Quoted passage:
Module 2: "Parallel Computer Architecture: Today and Tomorrow"
  Lecture 4: "Shared Memory Multiprocessors"
 

On-chip TLP

  • Current trend:
    • Tight integration
    • Minimize communication latency (data communication is the bottleneck)
  • Since we have transistors
    • Put multiple cores on chip (Chip multiprocessing)
    • They can communicate via either a shared bus or switch-based fabric on-chip (can be custom designed and clocked faster)
    • Or put support for multiple threads without replicating cores (Simultaneous multi-threading)
    • Both choices provide a good cost/performance trade-off

Economics

  • Ultimately who controls what gets built?
  • It is cost vs. performance trade-off
  • Given a time budget (to market) and a revenue projection, how much performance can be afforded
  • Normal trend is to use commodity microprocessors as building blocks unless there is a very good reason
    • Reuse existing technology as much as possible
  • Large-scale scientific computing mostly exploits message-passing machines (easy to build, less costly); even google uses same kind of architecture [use commodity parts]
  • Small to medium-scale shared memory multiprocessors are needed in the commercial market (databases)
  • Although large-scale DSMs (256 or 512 nodes) are built by SGI, demand is less

Summary

  • Parallel architectures will be ubiquitous soon
    • Even on desktop (already we have SMT/HT, multi-core)
    • Economically attractive: can build with COTS (commodity-off-the-shelf) parts
    • Enormous application demand (scientific as well as commercial)

What the task asks:
Check these three statements against the lecture notes on shared memory multiprocessors. For each one, answer yes if it agrees with the notes or no if it does not, and quote the words that decide it. (a) Simultaneous multi-threading requires the cores to be replicated. (b) Large-scale scientific computing mostly makes use of message-passing machines. (c) Demand for large-scale DSMs is greater than the supply built by SGI.

Information provided:

Relaxed structures: amorphous Hf49Si30Nb16Ta5 oxide

A learned potential made each cell by melting and quenching, and DFT then relaxed it at 0 K.

A cell of the glass, with its volume free (Hf16Nb5O67Si10Ta), relaxed in r2SCAN+rVV10:
99
Lattice="11.1503 0 0 0 11.1503 0 0 0 11.1503" pbc="T T T"
Hf 7.702 4.534 0.07
O 4.791 0.668 0.215
O 9.337 3.419 0.238
Hf 2.815 7.666 0.312
O 8.154 8.398 0.251
O 6.312 3.215 0.41
O 10.66 9.386 0.534
O 2.179 9.628 0.474
Nb 0.683 10.806 0.709
O 4.823 6.728 0.904
Si 7.779 9.863 0.966
O 6.18 9.56 1.242
Hf 2.457 4.415 1.304
Hf 3.995 10.363 1.348
O 10.518 1.007 1.466
O 2.337 0.597 1.599
O 4.02 3.023 1.721
O 2.207 6.378 1.669
O 7.658 5.433 1.815
O 3.652 8.504 2.047
O 8.621 10.277 2.291
O 1.351 3.557 2.592
Nb 4.258 6.868 2.92
O 0.493 10.378 2.877
Nb 9.982 0.281 3.066
O 3.754 5.043 3.05
Si 7.234 5.528 3.348
O 4.038 10.714 3.398
O 6.062 6.656 3.478
Hf 2.091 0.436 3.584
Hf 4.596 3.202 3.682
O 8.78 1.484 3.822
O 6.665 4.067 3.897
O 0.451 1.66 4.041
Si 0.637 3.288 4.002
O 10.37 4.07 3.961
O 5.877 1.717 4.322
O 3.292 1.838 4.292
O 8.51 5.91 4.26
O 3.695 7.779 4.418
Si 9.627 5.023 5.043
Hf 7.603 2.506 5.058
O 10.319 10.741 5.227
Hf 4.829 0.148 5.26
O 1.485 3.871 5.263
O 1.94 10.339 5.285
O 4.142 4.112 5.463
O 6.815 10.888 5.698
O 10.589 5.991 5.849
O 8.868 3.968 6.026
Si 2.683 4.678 6.015
O 2.474 6.254 6.022
O 8.834 8.877 6.001
Si 0.485 10.226 6.048
Hf 2.674 8.243 6.052
O 0.53 8.592 6.3
Nb 8.499 10.692 6.398
O 8.871 1.453 6.535
O 4.275 9.544 6.516
O 4.355 1.307 6.711
O 6.778 2.861 6.877
Hf 9.871 7.504 6.897
O 8.096 6.555 7.231
Hf 4.853 3.125 7.333
O 2.91 4.092 7.543
O 0.515 10.969 7.482
O 5.434 5.206 7.622
Hf 8.664 3.024 7.976
O 2.73 8.023 8.117
O 8.396 10.469 8.249
O 0.994 5.756 8.372
Nb 6.735 6.154 8.393
O 1.573 2.026 8.453
Hf 4.449 9.641 8.58
Si 1.463 0.445 8.672
O 9.909 8.137 8.759
O 2.875 10.827 8.784
O 5.879 7.916 8.873
O 10.51 3.686 9.035
O 7.736 4.45 9.017
Si 1.923 6.886 9.011
O 5.984 10.812 9.009
Hf 1.617 3.87 9.101
O 7.916 1.678 9.179
O 4.975 2.629 9.21
Si 7.491 0.142 9.376
O 3.051 6.217 9.987
O 0.654 0.281 10.09
O 1.036 7.648 10.222
O 6.881 6.207 10.382
O 2.993 3.453 10.637
Si 10.389 4.308 10.581
Hf 10.107 7.796 10.595
O 4.314 8.987 10.597
O 9.719 5.811 10.7
O 7.919 10.932 10.905
Ta 4.688 2.472 11.045
O 0.786 4.382 11.044
Hf 6.032 7.903 11.003

A cell of the glass, with its volume free (Hf15Nb6O68Si9Ta2), relaxed in r2SCAN+rVV10:
100
Lattice="11.0385 0 0 0 11.0385 0 0 0 11.0385" pbc="T T T"
Hf 9.51 8.467 0.007
O 0.432 8.852 0.213
O 2.831 3.898 0.301
O 10.222 6.522 0.379
O 5.85 4.23 0.933
O 9.474 1.637 1
Si 8.696 0.247 1.185
O 1.163 2.22 1.183
Hf 2.033 8.487 1.263
O 2.354 6.487 1.6
Hf 5.305 0.106 1.671
O 8.553 7.793 1.737
O 4.754 1.99 1.793
O 10.959 4.54 1.756
O 7.295 0.617 1.971
Hf 2.034 4.599 2.108
O 3.847 9.813 2.13
Si 5.229 3.464 2.192
Nb 10.007 6.274 2.162
Hf 10.599 2.589 2.307
O 9.53 10.345 2.282
O 8.174 5.441 2.709
O 5.662 6.416 2.704
O 6.268 9.174 2.688
O 3.998 4.315 2.806
O 0.214 7.494 2.849
O 1.426 9.7 2.853
Nb 7.133 7.566 3.059
O 6.415 3.377 3.373
O 8.765 2.812 3.453
O 1.101 3.298 3.694
Si 7.899 4.185 3.722
O 5.439 0.26 3.824
O 10.855 0.982 3.751
Si 9.894 10.704 3.794
Hf 4.19 6.116 4.019
O 3.079 7.965 4.001
Hf 4.625 9.406 3.99
O 10.372 5.434 4.059
O 2.219 5.46 4.063
Hf 7.086 1.34 4.169
Ta 1.25 8.623 4.348
O 8.138 7.929 4.54
O 10.454 9.477 4.701
O 8.527 10.975 4.678
O 5.466 7.727 4.862
Nb 0.673 4.903 5.109
O 7.963 4.627 5.245
Hf 0.889 1.901 5.298
O 2.74 1.079 5.447
O 5.024 5.077 5.42
O 10.506 3.353 5.638
O 0.887 7.031 5.58
O 1.849 9.703 5.775
O 6.702 1.666 5.989
Nb 8.851 9.2 6.14
O 4.451 9.781 6.054
O 1.978 3.513 6.305
O 11.014 0.961 6.744
O 9.645 7.612 6.733
O 7.124 9.295 6.747
Ta 3.049 10.872 6.841
Hf 9.044 4.214 6.936
O 10.972 5.329 6.95
Hf 5.523 8.142 6.929
Si 0.056 6.96 7.022
Hf 5.35 4.942 7.295
O 3.962 6.7 7.377
O 4.398 3.13 7.454
O 9.619 10.127 7.495
Si 2.798 2.927 7.551
O 6.992 3.801 7.569
O 6.621 6.593 7.827
O 2.405 1.43 8.015
Hf 6.36 1.81 7.994
O 9.663 2.766 8.125
O 4.756 0.362 8.159
O 0.916 7.613 8.169
Nb 9.91 0.949 8.31
O 9.007 5.597 8.327
O 2.522 9.853 8.363
O 7.983 0.852 8.484
O 4.795 8.727 8.688
Hf 2.818 7.773 8.771
O 2.324 3.662 8.988
Si 7.8 6.363 9.012
O 4.7 4.799 9.575
O 8.295 7.748 9.648
O 0.148 1.038 9.712
Nb 4.242 10.315 9.741
O 6.194 2.68 9.852
O 2.495 6.18 9.891
Si 3.105 4.743 10
O 7.134 5.351 10.104
Hf 1.777 1.926 10.393
Si 6.069 4.176 10.387
O 3.189 8.786 10.618
O 3.158 0.581 10.67
O 5.686 10.492 10.846
O 8.675 10.307 10.96

A cell of the glass, with its volume free (Hf16Nb4O67Si10Ta2), relaxed in r2SCAN+rVV10:
99
Lattice="10.781 0 0 0 10.781 0 0 0 10.781" pbc="T T T"
O 6.287 6.729 0.022
Si 3.664 0.767 0.065
O 8.108 8.863 0.109
O 10.555 9.768 0.186
O 0.231 3.349 0.335
Ta 6.415 9.981 0.253
Hf 0.936 1.535 0.643
O 3.33 7.877 0.702
Hf 1.53 8.666 0.673
O 2.364 10.703 0.659
Nb 8.019 6.655 0.792
O 4.238 4.876 0.947
O 4.984 0.489 0.979
O 0.877 6.745 1.044
Hf 6.234 4.055 1.244
Hf 4.857 7.009 1.511
O 9.634 5.397 1.591
O 5.799 8.74 1.568
O 9.923 1.04 1.683
O 7.528 2.563 1.817
Hf 9.261 9.672 1.761
O 7.447 10.716 1.782
O 6.697 5.7 2.211
O 5.012 2.837 2.302
O 8.815 7.655 2.259
O 2.038 2.199 2.369
O 0.354 8.761 2.445
Si 8.905 2.028 2.535
Hf 3.212 3.876 2.596
O 1.294 4.704 2.805
Hf 10.661 6.656 2.845
Hf 6.107 1.204 2.936
O 9.813 3.22 3.026
O 3.809 5.991 3.185
O 4.152 8.451 3.634
O 4.223 0.429 3.72
O 8.164 1.325 3.809
Si 0.283 3.848 3.796
O 9.348 9.88 3.774
O 1.642 7.375 4.017
O 1.599 10.602 3.976
Si 3.225 7.155 4.144
O 6.374 10.123 4.249
Si 4.769 9.818 4.342
O 3.551 3.354 4.494
O 10.433 5.2 4.475
Hf 0.391 9.25 4.594
Hf 2.36 1.462 4.663
O 6.064 2.326 4.686
O 0.887 2.8 4.822
O 9.888 7.506 4.833
Hf 8.222 10.657 5.234
O 3.624 7.016 5.735
O 4.403 9.559 5.925
Ta 4.954 2.989 5.96
O 10.023 10.131 6.086
O 3.778 1.476 6.215
Nb 10.197 6.238 6.178
O 5.359 4.895 6.296
O 1.481 8.724 6.357
O 1.513 0.781 6.581
O 8.584 1.348 6.586
O 9.001 4.876 6.713
Si 4.179 8.186 6.701
O 1.195 5.918 6.764
O 6.919 10.06 7.051
O 5.707 7.543 7.171
Hf 10.488 0.839 7.47
O 5.921 2.275 7.456
O 10.569 2.822 7.456
Si 5.545 5.812 7.596
O 10.321 7.578 7.596
Nb 1.58 7.565 7.726
Si 9.524 3.889 7.919
O 3.298 3.288 8.049
Si 6.705 8.739 8.016
Hf 7.314 1.073 8.146
Hf 2.744 1.412 8.083
O 3.372 8.255 8.07
O 6.927 5.426 8.322
O 8.042 7.987 8.27
O 8.18 3.153 8.639
O 4.331 5.77 8.622
O 9.221 10.602 8.695
O 10.132 4.892 9.003
O 1.023 1.144 9.23
O 3.927 0.353 9.3
Hf 9.639 8.701 9.326
O 5.886 9.158 9.327
Si 7.144 4.229 9.372
O 1.026 8.28 9.445
Hf 3.58 4.292 9.744
O 7.021 0.751 10.041
O 5.754 3.631 9.969
O 1.85 5.2 10.012
O 9.493 6.848 10.34
O 3.074 2.328 10.723
O 7.882 4.676 10.746
Nb 0.072 5.198 10.754

A cell of the glass, with its volume free (Hf16Nb5O67Si10Ta), relaxed in r2SCAN+rVV10:
99
Lattice="10.8738 0 0 0 10.8738 0 0 0 10.8738" pbc="T T T"
Hf 6.53 8.638 0.142
Hf 5.511 5.505 0.182
O 8.501 2.172 0.633
O 4.874 1.256 0.687
Si 9.711 3.229 0.651
O 7.24 6.623 0.849
O 9.705 7.175 0.76
O 9.142 4.641 1.191
O 7.378 10.08 1.154
Nb 0.864 0.632 1.316
Hf 7.044 1.128 1.309
O 2.018 7.49 1.331
Si 8.659 6.142 1.48
O 2.27 1.9 1.606
O 5.211 8.11 1.575
O 10.842 2.627 1.684
O 1.922 10.009 1.857
O 5.172 5.15 2.02
O 10.199 0.114 2.284
Si 1.923 8.526 2.564
Hf 3.963 1.655 2.69
O 5.988 2.291 2.721
O 4.764 10.674 2.793
O 8.557 6.228 3.126
Hf 1.366 3.153 3.215
O 3.408 3.649 3.198
O 0.511 4.943 3.234
Nb 5.113 8.956 3.258
O 8.182 1.385 3.352
O 0.614 8.406 3.514
O 3.182 8.255 3.585
Si 9.658 0.73 3.704
O 6.967 9.147 3.695
Hf 4.663 5.102 3.903
O 2.533 1.395 4.085
O 10.747 1.837 4.247
O 5.582 6.952 4.21
Nb 6.757 2.296 4.532
Hf 7.521 7.518 4.525
Hf 10.143 5.573 4.559
O 9.456 10.342 4.701
O 6.13 4.032 4.766
O 9.599 7.469 5.015
O 5.442 1.251 5.114
O 3.128 5.889 5.081
O 1.622 3.51 5.235
Ta 10.804 9.032 5.23
O 4.632 9.452 5.221
O 1.096 10.521 5.369
O 9.03 4.174 5.47
Hf 1.454 1.508 5.892
Hf 3.464 7.886 5.877
O 8.029 1.888 6.108
O 0.35 5.652 6.233
O 1.389 8.206 6.249
O 7.548 7.831 6.421
Nb 2.035 4.936 6.5
Si 9.123 3.041 6.61
Hf 4.564 0.015 6.675
O 3.355 1.678 6.732
O 10.541 2.388 7.006
O 4.998 7.322 7.016
O 3.977 4.379 7.142
O 10.15 9.235 7.269
O 3.28 9.48 7.317
O 6.412 10.668 7.31
O 2.569 6.517 7.605
O 1.797 3.507 7.838
O 6.584 5.287 7.78
O 1.223 0.465 7.87
O 5.999 2.71 8.143
O 8.398 3.346 8.089
Hf 1.435 9.358 8.053
Hf 7.431 1.133 8.163
Hf 7.427 7.106 8.175
Hf 4.356 6.036 8.332
Nb 3.732 2.842 8.471
Si 6.933 3.966 8.634
O 9.184 0.317 8.708
Si 9.337 9.582 8.666
O 4.352 0.875 8.808
Hf 0.64 2.118 8.975
O 9.178 6.567 9.029
O 7.888 8.926 9.145
O 4.468 4.252 9.627
O 5.916 7.046 9.605
O 10.425 8.828 9.671
O 2.497 2.345 9.765
O 2.232 8.71 9.753
O 6.698 0.873 10.029
O 10.397 3.316 10.074
O 0.85 6.558 10.058
Si 10.239 7.2 10.086
Si 5.093 0.426 10.171
O 6.94 4.298 10.209
O 3.569 6.447 10.332
O 5.064 9.707 10.266
O 0.474 0.612 10.449
Si 2.222 7.327 10.592

A cell of the glass, with its volume free (Hf15Nb6O68Si9Ta2), relaxed in r2SCAN+rVV10:
100
Lattice="10.8276 0 0 0 10.8276 0 0 0 10.8276" pbc="T T T"
O 1.572 4.745 0.013
O 3.536 9.453 0.036
O 5.192 7.544 0.174
O 2.579 7.033 0.447
O 6.412 9.919 0.454
O 7.22 2.845 0.686
Si 3.777 8.094 0.828
O 7.404 5.441 0.87
Si 10.346 8.66 0.922
O 0.314 10.081 0.875
Si 0.025 0.882 0.997
O 9.298 1.161 1.082
O 8.779 8.938 1.109
O 2.804 0.671 1.173
Si 7.355 9.467 1.674
O 4.454 5.152 1.772
Hf 2.374 5.362 1.833
Hf 6.064 6.467 1.772
O 0.08 7.791 2.192
Hf 7.981 1.976 2.309
O 0.717 1.453 2.37
O 3.969 7.989 2.405
O 2.495 3.575 2.595
O 6.797 8.232 2.602
O 0.489 5.178 2.686
O 7.606 10.716 2.747
O 4.394 1.634 3.063
O 9.35 3.336 3.076
Hf 4.654 3.514 3.1
O 8.923 6.163 3.073
Si 10.455 6.509 3.076
Hf 2.739 0.561 3.161
O 6.654 3.348 3.203
Hf 0.592 3.144 3.548
O 6.415 5.934 3.718
O 2.679 6.283 3.837
O 1.81 9.524 3.767
O 4.377 10.199 4.01
O 10.258 10.301 4.037
Hf 7.978 4.635 4.051
Hf 3.396 8.32 4.379
O 1.91 1.739 4.52
O 8.221 1.536 4.575
O 0.16 7.02 4.551
Nb 8.479 10.459 4.658
O 4.137 4.28 4.798
Si 2.796 5.155 5.045
Hf 7.066 7.461 5.003
O 8.892 8.542 5.012
Nb 0.278 8.809 5.017
O 1.503 4.191 5.163
O 6.641 9.578 5.182
O 4.917 7.341 5.339
O 10.562 2.547 5.403
Si 5.223 10.402 5.425
O 8.258 5.958 5.587
O 7.627 3.628 5.896
O 2.004 8.348 5.907
O 5.771 0.912 6.153
O 4.103 9.659 6.31
O 9.186 0.175 6.38
Nb 1.513 2.15 6.434
Nb 8.91 2.336 6.452
O 3.04 5.925 6.454
O 3.367 2.262 6.588
O 1.365 0.204 6.685
O 10.689 8.828 6.981
O 6.576 7.053 7.062
Nb 4.72 6.551 7.195
O 5.438 4.79 7.332
Hf 7.626 5.156 7.481
O 9.362 3.96 7.642
Si 6.283 1.039 7.734
Hf 2.585 9.406 7.662
O 7.798 1.646 7.818
O 10.542 1.878 7.885
O 1.706 3.424 7.966
Hf 10.433 10.686 7.998
Hf 3.924 3.372 8.152
O 8.824 6.677 8.255
O 4.274 8.027 8.386
O 6.388 10.379 8.363
O 5.412 2.156 8.456
Ta 10.281 7.669 8.638
O 1.624 7.777 8.617
O 0.353 5.642 8.741
O 3.821 10.66 8.833
O 3.587 5.392 8.914
Hf 10.752 3.609 9.138
O 9.49 9.354 9.107
O 1.34 10.349 9.063
O 7.155 4.508 9.301
Ta 2.019 6.123 9.574
Hf 5.29 9.407 9.664
O 3.232 2.31 9.785
Nb 2.574 0.665 10.2
O 0.677 1.601 10.482
O 9.409 3.952 10.525
O 10.645 7.595 10.55
Si 7.794 4.151 10.734

A cell of the glass, with its volume free (Hf16Nb5O67Si10Ta), relaxed in r2SCAN+rVV10:
99
Lattice="11.1966 0 0 0 11.1966 0 0 0 11.1966" pbc="T T T"
O 9.528 1.79 0.015
O 1.678 4.204 0.02
O 5.6 3.887 0.314
O 6.915 1.551 0.73
Nb 3.75 9.58 0.716
O 2.491 10.819 0.85
O 10.707 4.353 0.907
O 10.471 9.449 0.933
Hf 8.886 4.997 1
O 7.244 8.716 0.952
Nb 7.043 10.547 0.967
O 0.732 1.644 1.124
O 3.369 5.317 1.308
O 3.833 2.335 1.409
Hf 1.213 5.455 1.532
O 0.165 7.246 1.755
O 5.207 10.477 1.788
Hf 10.197 0.801 1.874
Hf 5.934 2.837 2.143
O 8.392 11 2.103
Hf 2.393 1.206 2.22
O 3.395 8.542 2.244
O 7.699 3.912 2.336
O 5.527 6.694 2.288
O 8.474 6.377 2.409
Si 4.327 5.643 2.607
Hf 7.097 7.749 2.7
Nb 10.989 8.907 2.871
O 0.231 10.773 2.94
O 1.152 4.467 3.134
O 10.019 2.156 3.17
O 5.001 4.301 3.17
O 5.847 1.312 3.414
O 3.238 6.391 3.575
Si 2.936 7.982 3.706
O 9.409 8.733 3.713
O 3.125 11.125 3.658
O 6.552 9.338 3.806
O 1.875 2.108 3.918
O 1.353 8.355 3.871
Hf 8.089 5.092 4.048
Hf 5.115 10.842 4.045
Hf 0.084 3.235 4.271
O 9.904 4.738 4.32
O 7.446 6.976 4.738
O 3.82 8.667 4.898
O 7.303 3.783 5.251
Hf 2.136 0.758 5.511
Hf 7.527 8.866 5.627
O 0.206 1.549 5.679
O 4.285 0.665 5.807
O 1.998 6.726 5.833
O 6.454 10.695 5.876
O 0.399 4.093 6.21
O 1.8 10.144 6.286
Si 5.636 0.627 6.746
Si 7.533 3.151 6.694
Hf 2.775 8.531 6.667
O 6.424 2 6.838
O 9.165 8.921 6.763
O 9.038 2.654 7.014
Ta 1.061 5.708 6.99
O 6.411 8.09 7.027
O 10.738 6.794 7.201
O 4.719 5.896 7.348
O 2.159 1.709 7.37
Hf 10.957 2.477 7.437
O 7.098 4.404 7.711
O 2.421 4.643 7.801
Nb 6.62 6.403 7.846
Si 9.67 7.832 7.844
O 4.094 9.074 8.016
O 8.439 6.849 8.215
O 5.29 0.223 8.259
O 1.951 7.342 8.278
Si 3.846 5.055 8.393
Si 2.023 1.186 8.9
O 11.121 3.836 8.92
Si 4.316 10.35 8.967
O 0.362 1.233 9.088
O 4.541 3.763 9.111
O 10.347 8.471 9.203
O 2.821 11.005 9.16
O 7.42 2.17 9.405
O 6.21 6.106 9.564
Hf 6.6 3.961 9.745
O 3.428 5.851 9.81
Si 2.368 7.103 9.831
O 2.414 2.246 10.067
O 4.988 10.09 10.438
O 8.3 4.419 10.498
O 7.908 10.975 10.512
Hf 0.261 2.894 10.64
O 1.002 6.735 10.645
O 2.984 8.35 10.633
Si 8.009 1.417 10.672
Nb 10.617 7.919 11.017
Hf 3.596 3.692 11.057
O 9.248 6.826 11.182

Your response:
(a) No: "support for multiple threads without replicating cores (Simultaneous multi-threading)"
(b) Yes: "Large-scale scientific computing mostly exploits message-passing machines"
(c) No: "Although large-scale DSMs (256 or 512 nodes) are built by SGI, demand is less"